§ **EXERCISE DIRECTIONS**
Your answer is the lines below, exactly, from the one that contains "Answer: calculated density 13.89" through the one that contains "Task: estimate the PBEsol result for triclinic", both included.

(Stored entries)

Q: What does PBEsol give for TaNbPN (space group P1)?
A: The calculated density is 9.938 g/cm3, the mean NN distance is 2.287 angstrom, the lattice parameter a is 4.427 angstrom, the lattice constant b is 4.469 angstrom, the c-axis lattice parameter is 5.788 angstrom and the mean P–neighbor distance (6 nearest neighbors) is 2.425 angstrom.

Q: What does PBEsol give for Na2SO4 (space group Cmcm)?
A: The calculated density is 2.702 g/cm3, the mean NN distance is 1.727 angstrom, the lattice parameter a is 5.619 angstrom, the lattice constant b is 8.941 angstrom, the c-axis lattice parameter is 6.951 angstrom and the mean S–neighbor distance (4 nearest neighbors) is 1.488 angstrom.
Experiment gives Na2SO4 (Cmcm) a density of 2.697 g/cm³ (III, 298 K) and a = 5.627, b = 8.966, c = 6.974 Å (diffraction, on the paper's own axes).

Q: What does PBEsol give for orthorhombic TaNb$_{2}$C$_{3}$ (space group Immm, No. 71)?
A: The calculated density is 10.14 g/cm3, the mean NN distance is 2.217 angstrom, the lattice parameter a is 3.143 angstrom, the lattice constant b is 4.448 angstrom, the c-axis lattice parameter is 9.433 angstrom and the mean Ta–neighbor distance (6 nearest neighbors) is 2.215 angstrom.

Task: estimate the PBEsol result for trigonal Al$_{5}$InN$_{6}$ (space group P31m, No. 157).
Answer: calculated density 4.132 g/cm3, mean NN distance 1.908 angstrom, lattice parameter a 5.505 angstrom, c-axis lattice parameter 5.110 angstrom, mean Al–neighbor distance (4 nearest neighbors) 1.902 angstrom and mean In–neighbor distance (4 nearest neighbors) 2.138 angstrom

Task: estimate the PBE result for monoclinic Mg$_{2}$ZnCd$_{3}$O$_{6}$ (space group Cm, No. 8).
Answer: calculated density 5.232 g/cm3, mean NN distance 2.050 angstrom, lattice parameter a 12.79 angstrom, lattice constant b 3.443 angstrom, c-axis lattice parameter 8.136 angstrom and interaxial angle β in the conventional cell 104.2 degrees

Q: What does PBEsol give for cubic Sr$_{2}$ZnTeO$_{6}$ (space group Fm$\bar{3}$m, No. 225)?
A: The calculated density is 6.186 g/cm3, the mean NN distance is 2.107 angstrom, the lattice parameter a is 7.929 angstrom and the mean Sr–neighbor distance (12 nearest neighbors) is 2.804 angstrom.

Q: What does PBEsol give for hexagonal Zr$_{3}$Au$_{4}$Pb$_{2}$ (space group P$\bar{6}$2m, No. 189)?
A: The calculated density is 13.63 g/cm3, the mean NN distance is 2.834 angstrom, the lattice parameter a is 7.997 angstrom, the c-axis lattice parameter is 3.246 angstrom and the mean Au–neighbor distance (6 nearest neighbors) is 2.898 angstrom.

Task: estimate the r²SCAN result for V4MoWO16 (space group C2).
Answer: calculated density 4.319 g/cm3, mean NN distance 1.734 angstrom, lattice parameter a 7.346 angstrom, lattice constant b 8.046 angstrom, c-axis lattice parameter 9.795 angstrom and interaxial angle β in the conventional cell 100.8 degrees

Q: What does r2SCAN+rVV10 give for orthorhombic AlB$_{2}$N$_{3}$ (space group Amm2, No. 38)?
A: The calculated density is 2.532 g/cm3, the mean NN distance is 1.513 angstrom, the lattice parameter a is 6.260 angstrom, the lattice constant b is 8.116 angstrom, the c-axis lattice parameter is 4.679 angstrom and the mean B–neighbor distance (3 nearest neighbors) is 1.462 angstrom.

Q: What does r²SCAN give for chalcopyrite CdGeAs2 (space group I-42d)?
A: The calculated density is 5.493 g/cm3, the mean NN distance is 2.498 angstrom, the lattice parameter a is 5.985 angstrom, the c-axis lattice parameter is 11.31 angstrom and the mean Ge–neighbor distance (4 nearest neighbors) is 2.447 angstrom.
Experiment gives it a density of 5.6 g/cm³ (chalcopyrite, 298 K, crystalline) and a = 5.946, c = 11.213 Å.

Q: What does PBE give for Be2Ge2As3P (space group Pm)?
A: The calculated density is 4.395 g/cm3, the mean NN distance is 2.289 angstrom, the lattice parameter a is 6.623 angstrom, the lattice constant b is 3.822 angstrom, the c-axis lattice parameter is 6.633 angstrom and the interaxial angle β in the conventional cell is 109.5 degrees.

Q: What does PBEsol give for tetragonal MgNiO$_{2}$ (space group P4/mmm, No. 123)?
A: The calculated density is 5.382 g/cm3, the mean NN distance is 2.061 angstrom, the mean Mg–neighbor distance (6 nearest neighbors) is 2.070 angstrom and the mean Ni–neighbor distance (6 nearest neighbors) is 2.070 angstrom.

Q: What does PBEsol give for monoclinic TiSiN$_{2}$O (space group Cc, No. 9)?
A: The calculated density is 2.826 g/cm3, the mean NN distance is 1.710 angstrom, the lattice parameter a is 9.548 angstrom, the lattice constant b is 5.806 angstrom, the c-axis lattice parameter is 5.087 angstrom and the interaxial angle β in the conventional cell is 90.11 degrees.

Q: What does r²SCAN give for K3NaAg8S6 (space group Cm)?
A: The calculated density is 4.943 g/cm3, the mean NN distance is 2.648 angstrom, the lattice parameter a is 17.14 angstrom, the lattice constant b is 4.264 angstrom, the c-axis lattice parameter is 11.53 angstrom and the interaxial angle β in the conventional cell is 107.6 degrees.

Task: estimate the PBEsol result for orthorhombic Cr$_{5}$NbC$_{6}$ (space group Pmmm, No. 47).
Answer: calculated density 6.703 g/cm3, mean NN distance 2.028 angstrom, lattice parameter a 2.923 angstrom, lattice constant b 4.150 angstrom, c-axis lattice parameter 8.678 angstrom and mean Cr–neighbor distance (6 nearest neighbors) 2.050 angstrom

Task: estimate the PBE result for InGaAl4N6 (space group No. 6).
Answer: calculated density 4.476 g/cm3, mean NN distance 1.924 angstrom, lattice parameter a 5.553 angstrom, lattice constant b 3.201 angstrom, c-axis lattice parameter 7.859 angstrom and interaxial angle β in the conventional cell 90.10 degrees

Task: estimate the PBEsol result for monoclinic W$_{3}$Ta$_{2}$MoB$_{2}$P$_{2}$ (space group Pm, No. 6).
Answer: calculated density 13.89 g/cm3, mean NN distance 2.271 angstrom, lattice parameter a 6.159 angstrom, lattice constant b 3.195 angstrom, c-axis lattice parameter 6.665 angstrom and interaxial angle β in the conventional cell 94.97 degrees

Q: What does PBE give for orthorhombic KRbPd$_{3}$Te$_{4}$ (space group Fdd2, No. 43)?
A: The calculated density is 5.446 g/cm3, the mean NN distance is 2.921 angstrom, the lattice parameter a is 6.884 angstrom, the lattice constant b is 11.90 angstrom, the c-axis lattice parameter is 28.42 angstrom and the mean Rb–neighbor distance (15 nearest neighbors) is 3.963 angstrom.

Q: What does PBE give for double perovskite Sr2LiReO6 (space group Fm-3m)?
A: The calculated density is 6.149 g/cm3, the mean NN distance is 2.098 angstrom, the lattice parameter a is 7.946 angstrom and the mean Sr–neighbor distance (12 nearest neighbors) is 2.811 angstrom.

Task: estimate the PBEsol result for triclinic K$_{2}$AgAuO$_{4}$ (space group P$\bar{1}$, No. 2).
Answer: calculated density 5.977 g/cm3, mean NN distance 2.145 angstrom, lattice parameter a 3.868 angstrom, lattice constant b 5.571 angstrom, c-axis lattice parameter 5.846 angstrom and mean Ag–neighbor distance (4 nearest neighbors) 2.029 angstrom

Q: What does PBEsol give for cubic GaB$_{3}$Sb$_{4}$ (space group P$\bar{4}$3m, No. 215)?
A: The calculated density is 6.013 g/cm3, the mean NN distance is 2.344 angstrom, the lattice parameter a is 5.459 angstrom and the mean Sb–neighbor distance (4 nearest neighbors) is 2.367 angstrom.

Q: What does PBEsol give for Li3Ga2 (space group R-3m)?
A: The calculated density is 3.636 g/cm3.

Task: estimate the PBE result for SnBi2Se2S (space group Imm2).
Answer: calculated density 7.325 g/cm3, mean NN distance 2.989 angstrom, lattice parameter a 4.618 angstrom, lattice constant b 6.074 angstrom, c-axis lattice parameter 11.74 angstrom and mean Se–neighbor distance (6 nearest neighbors) 3.056 angstrom

Q: What does PBEsol give for VW2Si4Ge2 (space group Cm)?
A: The calculated density is 9.156 g/cm3, the mean NN distance is 2.567 angstrom, the lattice parameter a is 12.06 angstrom, the lattice constant b is 4.545 angstrom, the c-axis lattice parameter is 4.564 angstrom and the interaxial angle β in the conventional cell is 101.3 degrees.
compound; symmetry; case; method; remark; result
NbFe4Rh; F-43m; spins parallel; hybrid DFT (HSE06); -; magnetic moment per atom 1.77 μ_B/atom
platinum sesquisulfide; R-3m; pressure: 4.5 GPa; rev-vdW-DF2; -; volume per atom 16.7 Å³ per atom
HgCoC4N4Se4; I-4; +1.6% biaxial strain in the (001) plane, other dimensions held; DFT-PBEsol; doubtful: it relaxed to a cell whose proportions differ from the given one's by over 8%; "directional harmonic mean hole mass ⟨1/mh*⟩⁻¹ 2.111 m_e; max. atomic spin moment ms 2.257 Bohr magnetons; E_strained − E_unstrained 0.786 meV/atom; mean in-plane stress (negative in compression) 0.343 GPa"
USn3; P4/mmm; -; DFT-PBEsol; -; "near-Fermi-level density of states (DOS, window half-width ≈ 0.4 eV) 1.616 states/eV per atom; frequency of the highest optical mode at Γ in the computed cell 157.7 1/cm; max. atomic spin moment ms 1.850 Bohr magnetons"
Zr2CrMnCo2; Cmcm; -; DFT-PBEsol; doubtful; "polycrystalline P-wave velocity 5.820 km s⁻¹; aggregate shear-wave velocity VS 2.976 km s⁻¹; θD from elastic constants 414.1 K"
AuAl8; I4/mmm; -; MACE-MPA-0 (machine-learned potential); -; "polycrystalline shear modulus in the Voigt-Reuss-Hill approximation 19.48 GPa; polycrystalline Young's modulus (Hill) 54.34 GPa; second-order elastic constant C11 111.7 GPa; second-order elastic constant C12 77.54 GPa; second-order elastic constant C13 69.35 GPa; second-order elastic constant C33 119.3 GPa"
Ti2BiAs; R-3m; -; DFT-PBEsol; -; "near-Fermi-level density of states (DOS, window half-width ≈ 0.2 eV) 0.646 states/eV per atom; mean Fermi speed 2.572 10⁵ m/s; polycrystalline shear modulus in the Voigt-Reuss-Hill approximation 49.83 GPa; polycrystalline Young's modulus (Hill) 128.4 GPa; second-order elastic constant C11 156.9 GPa; second-order elastic constant C12 64.49 GPa"
Sr2Pd2GeSi; P4mm; -; DFT (r2SCAN); -; "reflectance at 589 nm 53.99 %; index of refraction at 589 nm 2.073; optical constant k at λ = 589 nm 2.929; index of refraction at 193 nm 1.448; optical constant k at λ = 193 nm 1.435"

§ **THE COMPLETED TASK**
Answer: calculated density 13.89 g/cm3, mean NN distance 2.271 angstrom, lattice parameter a 6.159 angstrom, lattice constant b 3.195 angstrom, c-axis lattice parameter 6.665 angstrom and interaxial angle β in the conventional cell 94.97 degrees

Q: What does PBE give for orthorhombic KRbPd$_{3}$Te$_{4}$ (space group Fdd2, No. 43)?
A: The calculated density is 5.446 g/cm3, the mean NN distance is 2.921 angstrom, the lattice parameter a is 6.884 angstrom, the lattice constant b is 11.90 angstrom, the c-axis lattice parameter is 28.42 angstrom and the mean Rb–neighbor distance (15 nearest neighbors) is 3.963 angstrom.

Q: What does PBE give for double perovskite Sr2LiReO6 (space group Fm-3m)?
A: The calculated density is 6.149 g/cm3, the mean NN distance is 2.098 angstrom, the lattice parameter a is 7.946 angstrom and the mean Sr–neighbor distance (12 nearest neighbors) is 2.811 angstrom.

Task: estimate the PBEsol result for triclinic K$_{2}$AgAuO$_{4}$ (space group P$\bar{1}$, No. 2).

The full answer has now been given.